3D joint inversion of geophysical data with Gramian constraints: A case study from the Carrapateena IOCG deposit, South Australia

Abstract

Explorers are moving to increase the “discovery space” by exploring under cover and to greater depths, e.g., subsalt and sub-basalt exploration for oil and gas, and beneath transported cover for minerals. With this shift, there becomes an increased reliance on geophysical methods to delineate resources with no recognized geological or geochemical expressions. Different geophysical fields provide information about different physical properties of the Earth.
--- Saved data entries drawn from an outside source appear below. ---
Computed values

CoAg in P-6m2, hexagonal was studied in DFT-PBEsol, where its net moment equals 0.88 μB/atom.
InGaS3 in Cm, monoclinic was studied in DFT (LDA), where its density equals 4.571 g/cm³, its mean distance to the nearest neighbour equals 2.378 Å, its lattice constant a equals 15.54 Å, its lattice constant b equals 3.718 Å, its lattice constant c equals 7.220 Å and its β of the conventional cell equals 102.1 °.
Experiment gives SnO (Cmc21) a volume of 19.88 Å³/atom (diffraction). SnO in Cmc21, orthorhombic was studied in rev-vdW-DF2, where its volume equals 18.0 Å³/atom.
NaBaIn2GaP4 in P-42m, tetragonal was studied in PET-MAD-S 1.6 (machine-learned potential), where its volume equals 27.7 Å³/atom.
HfMo3S8 in P-6m2 (on the lattice of TiMo3S8) was studied in DFT (LDA), where its density of states within about 0.4 eV of the Fermi level equals 0.117 states/eV per atom.
cubic perovskite SrNbO3 (at p = 5 GPa) was studied in RPBE (remark: doubtful), where its density of states within about 0.2 eV of the Fermi level equals 0.248 states/eV per atom.
Within rigid-ion Morse (force field), ZrTiGe4O12 in C2, monoclinic is found to have a volume of 13.5 Å³/atom.
Within DFT-PBE, HfGeO4 in Cmmm (+0.75% uniaxial strain along [010]) is found to have an energy relative to the unstrained cell of 0.776 meV/atom and a uniaxial stress, positive in tension of 3.329 GPa.
Within DFT (r2SCAN), Ge2As2STe4 in Cm, monoclinic is found to have a density of 5.433 g/cm³, a mean distance to the nearest neighbour of 2.586 Å, a lattice constant a of 13.10 Å, a lattice constant b of 5.735 Å, a lattice constant c of 9.264 Å and a β of the conventional cell of 132.7 °.
Within HSEsol, Hf4S7Se in R3m, rhombohedral is found to have a theoretical smallest direct gap of 1.213 eV.
TaI4 in P4/mcc, tetragonal was studied in hybrid DFT (HSE06), where its theoretical band gap equals 0.00 eV.
Li2Cu2NCl in Immm (+1.5% biaxial strain in the (010) plane) was studied in DFT (r2SCAN) (remark: doubtful), where its hole mass (harmonic mean over directions) equals 1.408 m_e.
Within DFT-PBEsol, a 2D sheet of InSbSeTe2 (using the BiSbSeTe2 cell parameters) (remark: doubtful) is found to have an electron affinity of 4.90 eV.
A 2D sheet of Bi2Te2Se (biaxial in-plane strain ε = +0.75%) was studied in PBE+D3, where its theoretical band gap equals 0.84 eV.
As measured, GeO2 (P42/mnm) has a band gap of 4.68 eV (rutile, 10 K, optical absorption). Within GW (G₀W₀@PBEsol), tetragonal GeO2 is found to have a theoretical smallest direct gap of 3.095 eV.
Within DFT-PBEsol, Ga2Al2Sb3P in P3m1, trigonal (+3% (0001) biaxial strain) is found to have a volume of 27.8 Å³/atom.
Zn2PbGeO6 in R3, rhombohedral was studied in DFT-PBEsol, where its density equals 7.665 g/cm³, its mean distance to the nearest neighbour equals 1.959 Å, its lattice constant a equals 5.239 Å, its lattice constant c equals 13.85 Å and its mean distance from the Pb site to its 6 nearest neighbours equals 2.201 Å.
CdZnSn2O6 in R3, rhombohedral (R3 chemical order, 23% hetero-pairs) was studied in MACE-MPA-0+D3(BJ) (machine-learned potential), where its volume equals 12.7 Å³/atom.
Within DFT-PBE, MnRhCd2 in Fm-3m, cubic (at p = 6 GPa) is found to have a density of states within about 0.2 eV of the Fermi level of 0.592 states/eV per atom, a mean Fermi velocity of 4.635 10⁵ m/s, a spin polarisation near the Fermi level of -29.46 % and a largest spin moment on one atom of 3.631 μB.
Within DFT (LDA), Lu3In2P5 in C2/m is found to have a mean distance from the P site to its 6 nearest neighbours of 2.723 Å.
Within r2SCAN+D3(BJ), CuSe in P4/nmm, tetragonal ([100] axis strained uniaxially by -2.25%) is found to have a density of states within about 0.2 eV of the Fermi level of 0.670 states/eV per atom, a mean Fermi velocity of 4.665 10⁵ m/s, an energy relative to the unstrained cell of 1.952 meV/atom and a uniaxial stress, positive in tension of -1.462 GPa.
Within PBE+D3(BJ), SnSSe in P3m1, trigonal is found to have a bulk modulus of 34 GPa.
BiMnSnO5 in C2/m, monoclinic was studied in PBE+U, where its energy of formation equals -1.50 eV/atom.
In experiments on unstrained LiCl (rock-salt, Fm-3m), the band gap is 9.5 eV (approximate). rock-salt LiCl in Fm-3m, cubic ([001] axis strained uniaxially by +1.6%) was studied in HSE06@PBE, where its theoretical band gap equals 7.79 eV.
Within PBE+D3, In2AsSb in P-4m2, tetragonal (remark: without LO-TO splitting) is found to have a top optical phonon of 201 cm-1.
Within DFT (LDA), Ge2Al2Te5 in P-3m1, trigonal is found to have a volume of 26.0 Å³/atom.
Within MACE-MPA-0 (machine-learned potential), TiSiC2 in P63mc, hexagonal is found to have a volume of 11.6 Å³/atom.
Ti3Nb2Cr3N8 in Pm, monoclinic was studied in DFT-PBEsol, where its lattice constant a equals 5.216 Å, its lattice constant b equals 2.989 Å, its lattice constant c equals 9.685 Å, its density equals 6.682 g/cm³, its mean distance to the nearest neighbour equals 2.067 Å and its β of the conventional cell equals 100.5 °.
ScInNb2O8 in P2, monoclinic (shear strain of +4.5% between the [001] and [010] directions) was studied in DFT-PBE (remark: doubtful), where its hole mass (harmonic mean over directions) equals 2.529 m_e.
Within DFT-PBE, AuInSn3 in Cc is found to have a volume of 26.3 Å³/atom.
Within DFT (r2SCAN), FeNiO3 in R-3, rhombohedral is found to have a net moment of 0.40 μB/atom.
ZrTi3O8 in P2/m, monoclinic (-3% (010) biaxial strain) was studied in SevenNet-l3i5+D3(BJ) (machine-learned potential), where its volume equals 10.8 Å³/atom.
Zn₃Cd₂MgS₆ (space group P3m1) | mBEEF | volume 22.3 Å3/atom
NbLiNa₂S₄ (space group P4̄2m) | PET-OMat-S (machine-learned potential) | lowest optical-branch frequency at the BZ center (negative for an imaginary mode) 43.48 cm⁻¹
MgY4Se7 (space group Cm) | AM05 | effective mass of electrons 0.52 m_0
YTeBr (space group Pmmn) | r2SCAN+D3(BJ) (remark: doubtful) | hole conductivity effective mass (directional harmonic mean) 0.501 m_0
InPS₃ (space group C2/m) | r2SCAN+D3(BJ) | effective mass of electrons 0.46 m_0
PdCu₂Ti (space group P4/mmm) | r2SCAN+rVV10 | net magnetic moment μ 0.40 μB per atom
CoLaP (space group I4₁md) | HSE (remark: doubtful: a missing or small moment may come from starting with too little spin, or none) | mean density of states in a window of roughly ±0.2 eV centred on E_F 0.500 states/eV per atom
Ge₄SF₆ (space group R3) | DFT-LDA | calculated energy gap 2.68 eV
AgAu₄Hf (space group C2/m) | GGA-PBEsol | E_f -0.31 eV atom⁻¹
Hg₃STe₂ (space group Cc) | Stillinger-Weber (force field) | Debye temperature (elastic) 152.3 K
TlCs₄I₄Cl (space group I4), uniaxially strained by -0.8% along [100] | DD-RSH-CAM | calculated smallest valence-to-conduction band gap at the same k-point 6.142 eV
PbHgSe₂ (space group P4̄m2), biaxial ε_∥ = +3%, (110) plane | HSE | calculated smallest valence-to-conduction band gap at the same k-point 1.260 eV | strain energy E_s 4.150 meV per atom | average in-plane stress (tensile positive) 0.636 GPa
InZnAsSe (space group R3m) | HSE | volume 26.1 Å3/atom
LaLiOS (space group P4/nmm) | r²SCAN | volume 17.6 Å3/atom
B₄P₂AsSb (space group P4̄m2) | PET-OMAD-S (machine-learned potential) | isotropic shear modulus μ (Hill approximation) 101.9 GPa | Young's modulus (Voigt–Reuss–Hill average) 245.5 GPa | elastic stiffness c11 287.5 GPa | elastic stiffness c12 43.45 GPa | elastic stiffness c13 81.70 GPa | elastic stiffness c33 255.6 GPa
BaAuNaTe₂ (space group P2/c) | r²SCAN | mean nearest-neighbour (NN) separation for tellurium 2.591 Å
YInO3 (space group Pnma), +3% biaxial strain in the (001) plane | r2SCAN+D3(BJ)-ATM | volume 13.2 Å3/atom; vs expt.: unstrained YInO3 (P63cm): volume = 13.86 Å³/atom (diffraction)
wurtzite AlN (space group P63mc) | HSE | calculated energy gap 5.63 eV; vs expt.: band gap = 6.2 eV (2H, 300 K)
HfNbV2C4 (space group P2/m) | GGA-PBEsol | mean density of states in a window of roughly ±0.2 eV centred on E_F 0.447 states/eV per atom | isotropic shear modulus μ (Hill approximation) 210.9 GPa | Young's modulus (Voigt–Reuss–Hill average) 512.0 GPa | Poisson's ratio (Voigt–Reuss–Hill average) 0.214 | longitudinal sound speed in the polycrystalline material 8.201 km s⁻¹ | transverse wave speed c_T in a polycrystalline solid 4.947 km s⁻¹
AgNi2Ga (space group P4/mmm) | LAK (remark: doubtful) | ⟨v_F⟩ 3.728 10⁵ m/s
In₂Pt₃Mg (space group P3̄m1) | GGA-PBEsol | lowest optical-branch frequency at the BZ center (negative for an imaginary mode) 45.41 cm⁻¹
Mg₂PbS₂Se (space group Cmc2₁) | r²SCAN | lowest optical-branch frequency at the BZ center (negative for an imaginary mode) 46.92 cm⁻¹
K4SSe (space group P4/mmm) | B1WC | calculated smallest valence-to-conduction band gap at the same k-point 3.200 eV
HfPt2Ni (space group P4/mmm) | PET-OMat-S (machine-learned potential) | volume 15.3 Å3/atom
Ta3Rh5 (space group Cmmm), -0.8% biaxial strain in the (001) plane | GGA-PBEsol (remark: without LO-TO splitting) | top zone-centre optical mode 221 cm⁻¹
CuPdScGe₂ (space group I4̄m2), biaxial ε_∥ = -3.6%, (001) plane | r²SCAN | cell length a 3.794 Å | cell length c 10.98 Å | ρ 7.569 g/cm3 | average nearest-neighbor distance 2.517 Å | shortest Ge–neighbor distance in the first coordination shell 2.369 Å | longest Ge–neighbour distance in the first coordination sphere 2.456 Å
AlRhF6 (space group R-3) | GGA-PBEsol | volume 11.2 Å3/atom
InCuAuY (space group Imm2) | SOGGA | mean density of states in a window of roughly ±0.4 eV centred on E_F 0.373 states/eV per atom
Cu₃NiMg₂ (space group R3̄m) | HSE | mean density of states in a window of roughly ±0.2 eV centred on E_F 0.252 states/eV per atom
LiAu₄ (space group I4/mmm) | r2SCAN+D4+SOC | E_f -0.20 eV atom⁻¹
Al₃P₂N (space group I4̄m2) | PET-OMat-S (machine-learned potential) | elastic stiffness c44 71.60 GPa | Poisson's ratio (Voigt–Reuss–Hill average) 0.261 | empirical-model Hv 9.072 GPa | longitudinal sound speed in the polycrystalline material 8.466 km s⁻¹ | transverse wave speed c_T in a polycrystalline solid 4.817 km s⁻¹ | Debye temperature (elastic) 622.8 K
ordered Sc₀.₅In₀.₁₂₅Al₀.₃₇₅N (space group R3m) | r²SCAN | cell length a 3.080 Å | cell length c 60.55 Å | ρ 4.884 g/cm3 | average nearest-neighbor distance 2.161 Å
Simulation summary

1. strontium copper oxide (Sr2CuO4) (I4/mmm): DFT-HSE06 lowest optical phonon at the zone centre (negative if imaginary) 121.5 cm⁻¹
2. calcium lutetium oxide (Ca3Lu4O9) (R32): MACE-MPA-0+D3(BJ) (machine-learned potential) lowest optical phonon at the zone centre (negative if imaginary) -105.1 cm⁻¹
3. Pb2CdSSe2 (Imm2): DFT-r2SCAN lowest optical phonon at the zone centre (negative if imaginary) -31.06 cm⁻¹
4. intermetallic CaAl2La (Fm-3m): BLYP lowest optical phonon at the zone centre (negative if imaginary) 132.6 cm⁻¹
5. CaO (quicklime) (P6_3/mmc): DFT-r2SCAN lowest optical phonon at the zone centre (negative if imaginary) 183.7 cm⁻¹
6. aluminum hafnium nitride (AlHf4N4) (I4/m), at 4 GPa: DFT-PBEsol lowest optical phonon at the zone centre (negative if imaginary) 132.7 cm⁻¹
7. CdHg5S4Te2 (P3m1): PET-MAD-S 1.6+D3(BJ) (machine-learned potential) lowest optical phonon at the zone centre (negative if imaginary) 14.95 cm⁻¹
8. barium zirconium lead oxide (Ba4Zr3PbO12) (Im-3m), +1.6% uniaxial strain along [111], other dimensions held: DFT-r2SCAN lowest optical phonon at the zone centre (negative if imaginary) 57.38 cm⁻¹
9. MgCdHgZnSe4 (Pm): DFT-PBEsol lowest optical phonon at the zone centre (negative if imaginary) 27.76 cm⁻¹
10. MoN (molybdenum mononitride) (P6_3/mmc): MACE-MPA-0 (machine-learned potential) lowest optical phonon at the zone centre (negative if imaginary) 105.3 cm⁻¹
11. FrKI2 (R-3m), +3% biaxial strain in the (0001) plane, other dimensions held: DFT-r2SCAN lowest optical phonon at the zone centre (negative if imaginary) 41.23 cm⁻¹, mean electronic relative permittivity 2.646, long-wavelength refractive index (mean over directions) 1.627, birefringence (extraordinary less ordinary index) 0.009
12. intermetallic WCuAl4 (I4/mmm): DFT-PBEsol lowest optical phonon at the zone centre (negative if imaginary) 49.55 cm⁻¹, resistivity from phonons at 300 K (in the basal plane) 10.23 μΩ cm, resistivity from phonons at 300 K (along c) 9.713 μΩ cm, electron-phonon coupling constant λ 0.165, electrons' mean free path at 300 K 25.54 nm
13. InGa6As5Sb2 (Imm2), +2% biaxial strain in the (001) plane: DFT-PBEsol lowest optical phonon at the zone centre (negative if imaginary) 34.47 cm⁻¹
14. lanthanum nickel palladium arsenide (LaNiPdAs2) (I-4m2), +1.5% biaxial strain in the (110) plane, other dimensions held: DFT-HSE06 lowest optical phonon at the zone centre (negative if imaginary) 33.30 cm⁻¹
15. Cu2SiS2Te (Imm2): DFT-r2SCAN lowest optical phonon at the zone centre (negative if imaginary) 70.63 cm⁻¹
16. Ga2SeS (R3m), -1% uniaxial strain along [1-100]: r2SCAN+D3(BJ) lowest optical phonon at the zone centre (negative if imaginary) 19.72 cm⁻¹
17. intermetallic LaLu2In (P4/mmm): DFT-PBEsol lowest optical phonon at the zone centre (negative if imaginary) 70.11 cm⁻¹
18. gold bismuth sulfide (AuBiS2) (R-3m): DFT-PBEsol lowest optical phonon at the zone centre (negative if imaginary) 42.89 cm⁻¹, mean electronic relative permittivity 9.936, long-wavelength refractive index (mean over directions) 3.152
19. Y4BiP2Se (P2/m): MACE-MPA-0 (machine-learned potential) lowest optical phonon at the zone centre (negative if imaginary) 72.01 cm⁻¹
20. SrLaAg2Ga2 (P-3m1): DFT-r2SCAN lowest optical phonon at the zone centre (negative if imaginary) 68.34 cm⁻¹
21. B2 CoFe, -1% biaxial strain in the (111) plane: PET-OMat-S (machine-learned potential) lowest optical phonon at the zone centre (negative if imaginary) 236.3 cm⁻¹
22. copper mercury titanium selenide (Cu2HgTiSe4) (I-42m): PET-OMat-S (machine-learned potential) lowest optical phonon at the zone centre (negative if imaginary) 37.94 cm⁻¹
23. sodium lithium indium iodide (Na2LiInI4) (I4/mmm): HISS+SOC lowest optical phonon at the zone centre (negative if imaginary) -111.0 cm⁻¹
24. B4N2PAs (P3m1), +2.25% shear strain between [11-20] and [0001]: GFN1-xTB (tight binding) lowest optical phonon at the zone centre (negative if imaginary) 126.0 cm⁻¹
25. Rb2LaBiTe4 (P2/m): DFT-PBEsol lowest optical phonon at the zone centre (negative if imaginary) 31.04 cm⁻¹, mean electronic relative permittivity 8.180, long-wavelength refractive index (mean over directions) 2.860
26. AgCuHgSiS4 (I-4): DFT-PBEsol lowest optical phonon at the zone centre (negative if imaginary) 32.92 cm⁻¹
27. intermetallic Mn2CoSn (F-43m), -1% biaxial strain in the (111) plane: DFT-PBEsol (remark: doubtful) lowest optical phonon at the zone centre (negative if imaginary) 191.1 cm⁻¹
28. zirconium platinum sulfide (Zr2PtS6) (P-3m1): r2SCAN+D3(BJ) lowest optical phonon at the zone centre (negative if imaginary) 27.04 cm⁻¹
29. intermetallic Ta2WCo (Fm-3m): DFT-PBEsol lowest optical phonon at the zone centre (negative if imaginary) 153.7 cm⁻¹
30. rhombohedral nickel carbide, +2% uniaxial strain along [11-20]: DFT-PBEsol lowest optical phonon at the zone centre (negative if imaginary) 130.9 cm⁻¹
31. SnSi3CGe3 (Amm2): DFT (LDA) lowest optical phonon at the zone centre (negative if imaginary) 60.06 cm⁻¹
32. intermetallic TaMo8 (I4/mmm), at 4.5 GPa: MACE-MPA-0 (machine-learned potential) lowest optical phonon at the zone centre (negative if imaginary) 131.3 cm⁻¹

Multiple geophysical surveys spanning gravity, magnetic, electromagnetic, and seismic methods are often interpreted to infer geology from models of different physical properties. In many cases, the various geophysical data are complementary, making it natural to consider a formal mathematical framework for their joint inversion to a shared Earth model. There are different approaches to joint inversion. The simplest case of joint inversion is where the physical properties are identical between different geophysical methods (e.g., Jupp and Vozoff, 1975). In other cases, joint inversion may infer theoretical, empirical, or statistical correlations between different physical properties (e.g., Hoversten et al., 2003, 2006). In cases where the physical properties are not correlated but, nevertheless, can be assumed to share a similar structure, joint inversions have been formulated as a minimization of the cross-gradients between different physical properties (e.g., Haber and Oldenburg, 1997; Gallardo and Meju, 2003, 2004). The latter has now been widely adopted by joint inversion practitioners as the de facto standard (e.g., Colombo and De Stefano, 2007; Hu et al., 2009; Jegen et al., 2009; De Stefano et al., 2011).